Data Generation

Introduction

This section reviews the data generation process of MINOS from raw Understanding Society Stata files to final data used directly in MINOS and transitions.

This documentation matchings makefile ordering founding in minos/data_generation/Makefile. used to generate final_data. Each section of this pipeline is discussed including key methods and files in minos/data_generation.

Trying to replace US acronym with UKHLS. Free snacks if you find one.

raw processing ->

determininstic missing correction ->

stochastic missing correction ->

composite variables ->

complete case analysis ->

final reweighting ->

replenishing population generation ->

synthetic population generation ->

spatial alignment

Raw Formatting

Main file here is US_format_raw.py

Take raw stata files for UKHLS and make them more readable.

Change variable names from data codes e.g. ‘jobstat_dv’ to ‘labour_state’.

change integer code variables to strings.

TASK DESCRIPTION
From the text on MINOS data generation, list every pipeline stage that comes after "composite variables", in the order given.

GIVEN INFORMATION
Relaxed point defects in SiC (P3m1)

Each is one defect in a periodic cell, named by the atoms that it adds and removes. Nearby atoms may have rearranged, and its site needn't be the most stable one. Unless it was free, the lattice is the bulk crystal's, which may come from another functional.

Fe in place of one Si atom (C90FeSi89, charge -4, atomic moments summing to 3.4 μB), loosely relaxed in r2SCAN:
180
Lattice="9.2341 0 0 4.6171 7.997 0 0 0 25.182" pbc="T T T"
C 3.079 0.006 1.888
C 6.157 0.005 1.89
C 9.235 0.006 1.888
C 4.618 2.671 1.887
C 7.696 2.672 1.887
C 10.774 2.671 1.888
C 6.157 5.337 1.888
C 9.236 5.338 1.89
C 12.312 5.338 1.89
Si 3.082 1.792 2.507
Si 6.159 1.792 2.507
Si 9.237 1.792 2.507
Si 4.62 4.458 2.507
Si 7.698 4.458 2.506
Si 10.777 4.458 2.509
Si 6.159 7.123 2.507
Si 9.238 7.124 2.509
Si 12.315 7.123 2.509
C 3.083 1.828 4.41
C 6.161 1.828 4.41
C 9.24 1.828 4.41
C 4.622 4.493 4.41
C 7.7 4.494 4.409
C 10.778 4.493 4.411
C 6.161 7.159 4.41
C 9.239 7.159 4.411
C 12.317 7.159 4.411
Si 3.08 0.042 5.03
Si 6.159 0.043 5.03
Si 9.237 0.042 5.029
Si 4.62 2.708 5.03
Si 7.698 2.708 5.029
Si 10.776 2.707 5.03
Si 6.159 5.373 5.029
Si 9.236 5.373 5.03
Si 12.315 5.373 5.03
C 3.079 0.015 6.922
C 6.157 0.016 6.922
C 9.236 0.015 6.922
C 4.618 2.681 6.922
C 7.696 2.681 6.922
C 10.774 2.681 6.923
C 6.157 5.346 6.922
C 9.235 5.346 6.923
C 12.313 5.347 6.923
Si 1.538 0.898 7.549
Si 4.615 0.898 7.549
Si 7.694 0.899 7.548
Si 3.077 3.563 7.549
Si 6.155 3.564 7.549
Si 9.233 3.563 7.549
Si 4.617 6.23 7.548
Si 7.693 6.229 7.549
Si 10.772 6.229 7.548
C 1.537 0.877 9.444
C 4.614 0.877 9.443
C 7.694 0.877 9.442
C 3.076 3.542 9.444
C 6.155 3.543 9.445
C 9.232 3.541 9.443
C 4.616 6.208 9.443
C 7.692 6.208 9.443
C 10.772 6.208 9.442
Si 1.54 2.658 10.075
Si 4.618 2.658 10.074
Si 7.696 2.658 10.075
Si 3.08 5.324 10.07
Si 6.157 5.324 10.075
Si 9.234 5.324 10.069
Si 4.618 7.99 10.074
Si 7.695 7.99 10.075
Si 10.775 7.991 10.069
C 6.16 0.004 11.944
C 3.084 5.332 11.946
C 9.235 5.331 11.944
C 0.004 0.001 11.953
C 3.081 0 11.953
C 1.542 2.666 11.954
C 4.621 2.667 11.955
C 7.7 2.666 11.956
C 6.16 5.332 11.956
Si 3.084 1.779 12.601
Si 6.163 1.778 12.596
Si 9.241 1.778 12.604
Si 4.622 4.446 12.597
Si 7.703 4.446 12.597
Si 10.779 4.451 12.588
Si 6.161 7.112 12.602
Si 9.245 7.109 12.588
Si 12.315 7.11 12.592
C 3.087 1.778 14.478
C 6.165 1.781 14.482
C 9.245 1.778 14.482
C 4.626 4.446 14.483
C 7.704 4.446 14.483
C 10.782 4.459 14.455
C 6.165 7.112 14.479
C 9.252 7.109 14.456
C 12.316 7.111 14.463
Si 1.546 2.678 15.126
Si 4.618 2.662 15.121
Si 7.707 2.661 15.122
Si 6.162 5.339 15.122
Si 9.244 5.337 15.118
Si 12.314 5.337 15.118
Si 4.622 7.99 15.148
Si 7.707 7.989 15.137
Si 10.779 7.991 15.118
C 10.778 2.778 16.942
C 7.783 7.94 16.949
C 4.622 2.66 17.001
C 7.699 2.659 16.999
C 3.084 5.325 16.999
C 6.16 5.323 16.999
C 9.232 5.324 16.999
C 13.771 7.939 16.964
C 10.776 7.995 16.998
Si 4.601 0.861 17.61
Si 7.714 0.864 17.611
Si 3.06 3.542 17.611
Si 6.159 3.544 17.619
Si 9.257 3.536 17.608
Si 4.616 6.234 17.607
Si 7.696 6.241 17.603
Si 10.77 6.209 17.616
Fe 1.549 0.92 17.681
C 4.609 0.874 19.511
C 7.69 0.873 19.513
C 3.074 3.531 19.511
C 6.153 3.536 19.511
C 9.23 3.533 19.511
C 4.615 6.2 19.511
C 7.688 6.204 19.509
C 10.769 6.201 19.512
C 1.529 0.863 19.678
Si 3.055 1.745 20.15
Si 6.148 1.75 20.135
Si 4.605 4.423 20.135
Si 7.695 4.426 20.134
Si 10.767 4.416 20.136
Si 9.222 7.091 20.135
Si 12.31 7.09 20.136
Si 9.236 1.749 20.154
Si 6.148 7.096 20.158
C 6.147 1.753 22.037
C 4.608 4.418 22.037
C 7.688 4.419 22.037
C 10.766 4.418 22.039
C 9.226 7.086 22.039
C 12.305 7.085 22.04
C 3.082 1.76 22.062
C 9.211 1.761 22.064
C 6.147 7.066 22.067
Si 1.533 0.867 22.657
Si 4.612 0.871 22.67
Si 7.687 0.871 22.671
Si 3.075 3.532 22.67
Si 6.151 3.534 22.661
Si 9.226 3.534 22.67
Si 4.612 6.195 22.672
Si 7.69 6.197 22.671
Si 10.767 6.199 22.664
C 1.536 0.873 24.555
C 4.616 0.872 24.559
C 7.689 0.872 24.559
C 3.075 3.542 24.559
C 6.154 3.54 24.55
C 9.232 3.543 24.558
C 4.611 6.203 24.559
C 7.696 6.203 24.559
C 10.771 6.205 24.554
Si 1.538 2.655 25.174
Si 4.617 2.656 25.175
Si 7.695 2.656 25.175
Si 3.076 5.322 25.179
Si 6.156 5.322 25.176
Si 9.234 5.322 25.178
Si 4.617 7.987 25.176
Si 7.693 7.987 25.175
Si 10.772 7.986 25.179

Ga in place of one Si atom (C90GaSi89, charge -1), relaxed in r2SCAN:
180
Lattice="9.2341 0 0 4.6171 7.997 0 0 0 25.182" pbc="T T T"
Si 3.074 0.002 0.001
Si 6.16 0.002 0
Si 1.548 2.672 0.004
Si 7.685 2.673 0.005
Si 9.234 5.328 0.001
Si 4.618 7.985 0.004
C 1.618 2.713 1.845
C 7.616 2.719 1.848
C 4.622 7.903 1.847
C 3.079 0.004 1.885
C 6.159 0.003 1.885
C 4.619 2.664 1.881
C 6.159 5.336 1.882
C 9.236 5.331 1.885
C 12.311 5.336 1.883
Si 3.078 1.796 2.5
Si 6.162 1.797 2.501
Ga 9.235 1.779 2.517
Si 4.622 4.447 2.503
Si 7.687 4.437 2.501
Si 10.788 4.436 2.5
Si 6.145 7.109 2.501
Si 9.238 7.112 2.51
Si 12.331 7.108 2.5
C 3.081 1.784 4.407
C 6.163 1.786 4.409
C 4.622 4.448 4.407
C 7.698 4.445 4.409
C 10.779 4.445 4.408
C 6.158 7.114 4.409
C 9.238 7.113 4.41
C 12.32 7.114 4.408
C 9.239 1.782 4.523
Si 3.076 0.005 5.022
Si 6.161 0.004 5.02
Si 9.236 0.013 5.043
Si 4.618 2.667 5.025
Si 7.706 2.664 5.043
Si 10.767 2.663 5.042
Si 3.079 5.334 5.025
Si 6.158 5.335 5.025
Si 9.236 5.329 5.021
C 3.079 0.002 6.923
C 6.158 0.002 6.921
C 1.549 2.673 6.941
C 4.618 2.669 6.925
C 7.687 2.673 6.943
C 3.08 5.332 6.926
C 6.157 5.332 6.926
C 9.235 5.332 6.922
C 4.618 7.988 6.942
Si 4.616 0.889 7.547
Si 7.694 6.219 7.547
Si 10.772 6.219 7.546
Si 1.537 0.889 7.551
Si 7.694 0.889 7.552
Si 3.079 3.554 7.556
Si 6.152 3.554 7.557
Si 9.233 3.553 7.552
Si 4.616 6.217 7.555
C 1.536 0.886 9.454
C 4.614 0.887 9.451
C 7.692 0.887 9.455
C 3.077 3.554 9.457
C 6.151 3.554 9.458
C 9.231 3.553 9.454
C 4.615 6.215 9.456
C 7.692 6.218 9.451
C 10.77 6.218 9.45
Si 0 0 10.071
Si 3.078 0.001 10.069
Si 6.156 0.001 10.069
Si 1.539 2.667 10.07
Si 4.617 2.667 10.072
Si 7.694 2.667 10.071
Si 3.079 5.332 10.071
Si 6.155 5.332 10.073
Si 9.234 5.332 10.069
C 0.001 0.002 11.964
C 3.079 0.002 11.962
C 6.156 0.002 11.963
C 1.54 2.667 11.963
C 4.618 2.667 11.964
C 7.696 2.667 11.964
C 3.078 5.333 11.964
C 6.158 5.333 11.965
C 9.235 5.333 11.963
Si 3.082 1.781 12.591
Si 6.159 1.781 12.591
Si 9.238 1.781 12.591
Si 4.621 4.447 12.591
Si 7.699 4.447 12.591
Si 10.777 4.447 12.591
Si 6.16 7.113 12.591
Si 9.238 7.112 12.591
Si 12.316 7.112 12.591
C 3.084 1.783 14.487
C 6.162 1.783 14.487
C 9.24 1.783 14.487
C 4.623 4.449 14.487
C 7.701 4.449 14.487
C 10.779 4.449 14.487
C 6.162 7.114 14.487
C 9.24 7.114 14.488
C 12.318 7.114 14.487
Si 0.003 0.004 15.111
Si 3.081 0.004 15.111
Si 6.16 0.003 15.111
Si 1.542 2.669 15.111
Si 4.62 2.669 15.111
Si 7.699 2.669 15.11
Si 3.081 5.334 15.111
Si 6.159 5.335 15.111
Si 9.238 5.334 15.111
C 0.002 0.003 16.997
C 3.08 0.002 16.998
C 6.158 0.002 16.999
C 1.541 2.668 16.997
C 4.619 2.668 16.998
C 7.697 2.668 16.997
C 3.08 5.334 16.998
C 6.158 5.334 16.998
C 9.236 5.334 16.999
Si 1.538 0.889 17.627
Si 4.616 0.888 17.627
Si 7.695 0.889 17.626
Si 3.077 3.554 17.626
Si 6.156 3.554 17.626
Si 9.233 3.554 17.627
Si 4.616 6.221 17.626
Si 7.695 6.22 17.628
Si 10.772 6.22 17.628
C 1.536 0.887 19.51
C 4.615 0.886 19.51
C 7.693 0.887 19.51
C 3.075 3.552 19.508
C 6.154 3.552 19.508
C 9.232 3.552 19.51
C 4.614 6.219 19.508
C 7.693 6.218 19.511
C 10.771 6.218 19.511
Si 3.073 1.773 20.147
Si 6.152 1.773 20.146
Si 9.229 1.773 20.149
Si 4.612 4.439 20.141
Si 7.691 4.439 20.146
Si 10.768 4.439 20.147
Si 6.151 7.105 20.147
Si 9.229 7.104 20.148
Si 12.307 7.105 20.147
C 3.071 1.771 22.034
C 6.148 1.771 22.034
C 9.227 1.771 22.037
C 4.61 4.436 22.02
C 7.687 4.437 22.033
C 10.766 4.436 22.034
C 6.149 7.102 22.035
C 9.227 7.102 22.037
C 12.305 7.103 22.035
Si 1.535 0.885 22.67
Si 4.613 0.885 22.669
Si 7.69 0.886 22.671
Si 3.078 3.553 22.661
Si 6.147 3.553 22.661
Si 9.229 3.551 22.671
Si 4.612 6.21 22.66
Si 7.69 6.215 22.668
Si 10.769 6.216 22.668
C 1.535 0.887 24.549
C 7.694 0.888 24.549
C 3.08 3.555 24.532
C 6.148 3.555 24.531
C 9.231 3.552 24.549
C 4.614 6.211 24.531
C 7.692 6.218 24.55
C 10.77 6.217 24.55
C 4.614 0.886 24.55
Si 4.617 2.67 25.176
Si 3.082 5.33 25.178
Si 6.153 5.33 25.178

Ga in place of one Si atom (C90GaSi89, charge +1), relaxed in r2SCAN:
180
Lattice="9.2341 0 0 4.6171 7.997 0 0 0 25.182" pbc="T T T"
C 1.65 2.736 1.832
C 7.625 2.731 1.835
C 4.631 7.908 1.839
C 3.08 0.001 1.885
C 6.161 0.005 1.884
C 4.627 2.674 1.877
C 3.087 5.339 1.878
C 6.157 5.335 1.88
C 9.234 5.336 1.884
Si 3.079 1.768 2.53
Si 6.162 1.777 2.525
Ga 9.21 1.759 2.539
Si 4.619 4.447 2.524
Si 7.68 4.443 2.517
Si 10.769 4.452 2.528
Si 6.144 7.098 2.516
Si 9.234 7.11 2.523
Si 12.317 7.111 2.522
C 3.089 1.786 4.418
C 6.173 1.788 4.414
C 4.628 4.451 4.415
C 7.705 4.452 4.413
C 10.784 4.452 4.417
C 6.166 7.116 4.413
C 9.247 7.118 4.414
C 12.328 7.12 4.415
C 9.25 1.787 4.513
Si 3.087 0.006 5.045
Si 6.17 0.01 5.045
Si 4.63 2.675 5.048
Si 3.091 5.341 5.047
Si 6.167 5.34 5.046
Si 9.242 5.339 5.044
Si 0.017 0.014 5.063
Si 1.547 2.675 5.067
Si 7.715 2.678 5.061
C 3.086 0.005 6.929
C 6.165 0.006 6.93
C 1.557 2.677 6.946
C 4.626 2.672 6.932
C 7.697 2.676 6.944
C 3.088 5.337 6.932
C 6.163 5.336 6.931
C 9.242 5.337 6.929
C 4.626 7.994 6.945
Si 1.546 0.893 7.571
Si 4.624 0.892 7.565
Si 7.703 0.893 7.568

EXERCISE RESPONSE
- complete case analysis
- final reweighting
- replenishing population generation
- synthetic population generation
- spatial alignment